Work item » Quote each record exactly, please, leaving none out.

(Stored data entries)

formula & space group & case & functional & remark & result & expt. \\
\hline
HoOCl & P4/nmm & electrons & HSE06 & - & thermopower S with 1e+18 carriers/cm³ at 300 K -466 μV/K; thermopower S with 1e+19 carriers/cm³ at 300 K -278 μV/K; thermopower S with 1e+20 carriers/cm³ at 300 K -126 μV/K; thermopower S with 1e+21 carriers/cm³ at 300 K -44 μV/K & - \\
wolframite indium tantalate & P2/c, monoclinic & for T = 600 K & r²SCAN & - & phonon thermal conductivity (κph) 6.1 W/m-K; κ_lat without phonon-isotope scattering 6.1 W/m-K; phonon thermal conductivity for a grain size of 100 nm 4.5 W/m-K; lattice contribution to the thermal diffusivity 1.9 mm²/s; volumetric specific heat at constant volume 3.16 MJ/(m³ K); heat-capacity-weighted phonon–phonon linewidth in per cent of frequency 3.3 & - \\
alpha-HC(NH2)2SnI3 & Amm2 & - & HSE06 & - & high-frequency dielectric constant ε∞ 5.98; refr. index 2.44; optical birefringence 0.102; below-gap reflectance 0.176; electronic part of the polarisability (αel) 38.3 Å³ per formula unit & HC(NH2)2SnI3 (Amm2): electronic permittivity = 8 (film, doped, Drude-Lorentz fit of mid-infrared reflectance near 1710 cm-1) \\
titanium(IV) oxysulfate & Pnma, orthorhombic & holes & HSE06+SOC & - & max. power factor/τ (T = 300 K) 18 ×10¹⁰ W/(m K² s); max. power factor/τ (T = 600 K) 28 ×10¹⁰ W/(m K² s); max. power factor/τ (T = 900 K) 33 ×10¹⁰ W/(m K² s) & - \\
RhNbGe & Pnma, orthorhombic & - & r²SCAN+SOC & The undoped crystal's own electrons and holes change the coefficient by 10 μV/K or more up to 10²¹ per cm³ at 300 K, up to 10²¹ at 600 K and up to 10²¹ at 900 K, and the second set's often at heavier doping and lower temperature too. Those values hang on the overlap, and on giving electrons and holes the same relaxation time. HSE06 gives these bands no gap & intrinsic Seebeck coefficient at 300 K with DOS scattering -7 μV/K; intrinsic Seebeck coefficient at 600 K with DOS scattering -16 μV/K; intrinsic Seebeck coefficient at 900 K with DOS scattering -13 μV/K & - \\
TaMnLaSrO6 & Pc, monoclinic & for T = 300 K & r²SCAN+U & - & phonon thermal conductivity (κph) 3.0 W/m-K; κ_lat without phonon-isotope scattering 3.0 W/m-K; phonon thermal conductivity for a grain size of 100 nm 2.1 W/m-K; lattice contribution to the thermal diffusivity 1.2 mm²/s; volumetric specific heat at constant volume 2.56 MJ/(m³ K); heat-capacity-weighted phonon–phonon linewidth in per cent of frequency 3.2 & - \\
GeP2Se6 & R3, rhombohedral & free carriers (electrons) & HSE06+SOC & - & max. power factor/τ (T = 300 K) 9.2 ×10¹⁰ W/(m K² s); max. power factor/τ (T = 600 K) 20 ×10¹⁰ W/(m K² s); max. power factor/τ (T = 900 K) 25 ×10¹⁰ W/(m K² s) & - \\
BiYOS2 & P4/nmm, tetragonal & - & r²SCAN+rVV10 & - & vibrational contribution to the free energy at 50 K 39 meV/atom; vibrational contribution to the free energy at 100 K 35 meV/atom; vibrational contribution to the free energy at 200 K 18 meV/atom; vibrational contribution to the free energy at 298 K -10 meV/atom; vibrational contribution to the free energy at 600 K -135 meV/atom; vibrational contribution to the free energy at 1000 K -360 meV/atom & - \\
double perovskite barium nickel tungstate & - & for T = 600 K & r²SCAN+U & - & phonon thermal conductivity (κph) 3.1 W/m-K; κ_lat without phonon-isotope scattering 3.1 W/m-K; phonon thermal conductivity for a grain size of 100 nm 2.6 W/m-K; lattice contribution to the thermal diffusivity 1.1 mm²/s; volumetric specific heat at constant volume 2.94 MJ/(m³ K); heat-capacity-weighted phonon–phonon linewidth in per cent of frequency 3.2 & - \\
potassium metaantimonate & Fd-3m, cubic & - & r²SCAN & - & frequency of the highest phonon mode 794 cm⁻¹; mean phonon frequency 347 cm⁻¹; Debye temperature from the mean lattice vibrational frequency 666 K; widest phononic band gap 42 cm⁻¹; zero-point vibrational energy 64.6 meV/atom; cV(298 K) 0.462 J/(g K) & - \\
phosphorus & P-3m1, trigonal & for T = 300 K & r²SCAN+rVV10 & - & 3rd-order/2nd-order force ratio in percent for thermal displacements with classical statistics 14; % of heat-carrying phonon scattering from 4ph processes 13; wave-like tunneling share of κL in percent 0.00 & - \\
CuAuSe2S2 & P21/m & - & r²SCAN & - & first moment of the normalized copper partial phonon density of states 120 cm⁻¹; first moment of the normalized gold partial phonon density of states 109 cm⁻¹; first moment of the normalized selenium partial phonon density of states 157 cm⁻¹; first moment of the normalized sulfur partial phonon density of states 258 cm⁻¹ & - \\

Exercise result »
formula & space group & case & functional & remark & result & expt. \\
\hline
HoOCl & P4/nmm & electrons & HSE06 & - & thermopower S with 1e+18 carriers/cm³ at 300 K -466 μV/K; thermopower S with 1e+19 carriers/cm³ at 300 K -278 μV/K; thermopower S with 1e+20 carriers/cm³ at 300 K -126 μV/K; thermopower S with 1e+21 carriers/cm³ at 300 K -44 μV/K & - \\
wolframite indium tantalate & P2/c, monoclinic & for T = 600 K & r²SCAN & - & phonon thermal conductivity (κph) 6.1 W/m-K; κ_lat without phonon-isotope scattering 6.1 W/m-K; phonon thermal conductivity for a grain size of 100 nm 4.5 W/m-K; lattice contribution to the thermal diffusivity 1.9 mm²/s; volumetric specific heat at constant volume 3.16 MJ/(m³ K); heat-capacity-weighted phonon–phonon linewidth in per cent of frequency 3.3 & - \\
alpha-HC(NH2)2SnI3 & Amm2 & - & HSE06 & - & high-frequency dielectric constant ε∞ 5.98; refr. index 2.44; optical birefringence 0.102; below-gap reflectance 0.176; electronic part of the polarisability (αel) 38.3 Å³ per formula unit & HC(NH2)2SnI3 (Amm2): electronic permittivity = 8 (film, doped, Drude-Lorentz fit of mid-infrared reflectance near 1710 cm-1) \\
titanium(IV) oxysulfate & Pnma, orthorhombic & holes & HSE06+SOC & - & max. power factor/τ (T = 300 K) 18 ×10¹⁰ W/(m K² s); max. power factor/τ (T = 600 K) 28 ×10¹⁰ W/(m K² s); max. power factor/τ (T = 900 K) 33 ×10¹⁰ W/(m K² s) & - \\
RhNbGe & Pnma, orthorhombic & - & r²SCAN+SOC & The undoped crystal's own electrons and holes change the coefficient by 10 μV/K or more up to 10²¹ per cm³ at 300 K, up to 10²¹ at 600 K and up to 10²¹ at 900 K, and the second set's often at heavier doping and lower temperature too. Those values hang on the overlap, and on giving electrons and holes the same relaxation time. HSE06 gives these bands no gap & intrinsic Seebeck coefficient at 300 K with DOS scattering -7 μV/K; intrinsic Seebeck coefficient at 600 K with DOS scattering -16 μV/K; intrinsic Seebeck coefficient at 900 K with DOS scattering -13 μV/K & - \\
TaMnLaSrO6 & Pc, monoclinic & for T = 300 K & r²SCAN+U & - & phonon thermal conductivity (κph) 3.0 W/m-K; κ_lat without phonon-isotope scattering 3.0 W/m-K; phonon thermal conductivity for a grain size of 100 nm 2.1 W/m-K; lattice contribution to the thermal diffusivity 1.2 mm²/s; volumetric specific heat at constant volume 2.56 MJ/(m³ K); heat-capacity-weighted phonon–phonon linewidth in per cent of frequency 3.2 & - \\
GeP2Se6 & R3, rhombohedral & free carriers (electrons) & HSE06+SOC & - & max. power factor/τ (T = 300 K) 9.2 ×10¹⁰ W/(m K² s); max. power factor/τ (T = 600 K) 20 ×10¹⁰ W/(m K² s); max. power factor/τ (T = 900 K) 25 ×10¹⁰ W/(m K² s) & - \\
BiYOS2 & P4/nmm, tetragonal & - & r²SCAN+rVV10 & - & vibrational contribution to the free energy at 50 K 39 meV/atom; vibrational contribution to the free energy at 100 K 35 meV/atom; vibrational contribution to the free energy at 200 K 18 meV/atom; vibrational contribution to the free energy at 298 K -10 meV/atom; vibrational contribution to the free energy at 600 K -135 meV/atom; vibrational contribution to the free energy at 1000 K -360 meV/atom & - \\
double perovskite barium nickel tungstate & - & for T = 600 K & r²SCAN+U & - & phonon thermal conductivity (κph) 3.1 W/m-K; κ_lat without phonon-isotope scattering 3.1 W/m-K; phonon thermal conductivity for a grain size of 100 nm 2.6 W/m-K; lattice contribution to the thermal diffusivity 1.1 mm²/s; volumetric specific heat at constant volume 2.94 MJ/(m³ K); heat-capacity-weighted phonon–phonon linewidth in per cent of frequency 3.2 & - \\
potassium metaantimonate & Fd-3m, cubic & - & r²SCAN & - & frequency of the highest phonon mode 794 cm⁻¹; mean phonon frequency 347 cm⁻¹; Debye temperature from the mean lattice vibrational frequency 666 K; widest phononic band gap 42 cm⁻¹; zero-point vibrational energy 64.6 meV/atom; cV(298 K) 0.462 J/(g K) & - \\
phosphorus & P-3m1, trigonal & for T = 300 K & r²SCAN+rVV10 & - & 3rd-order/2nd-order force ratio in percent for thermal displacements with classical statistics 14; % of heat-carrying phonon scattering from 4ph processes 13; wave-like tunneling share of κL in percent 0.00 & - \\
CuAuSe2S2 & P21/m & - & r²SCAN & - & first moment of the normalized copper partial phonon density of states 120 cm⁻¹; first moment of the normalized gold partial phonon density of states 109 cm⁻¹; first moment of the normalized selenium partial phonon density of states 157 cm⁻¹; first moment of the normalized sulfur partial phonon density of states 258 cm⁻¹ & - \\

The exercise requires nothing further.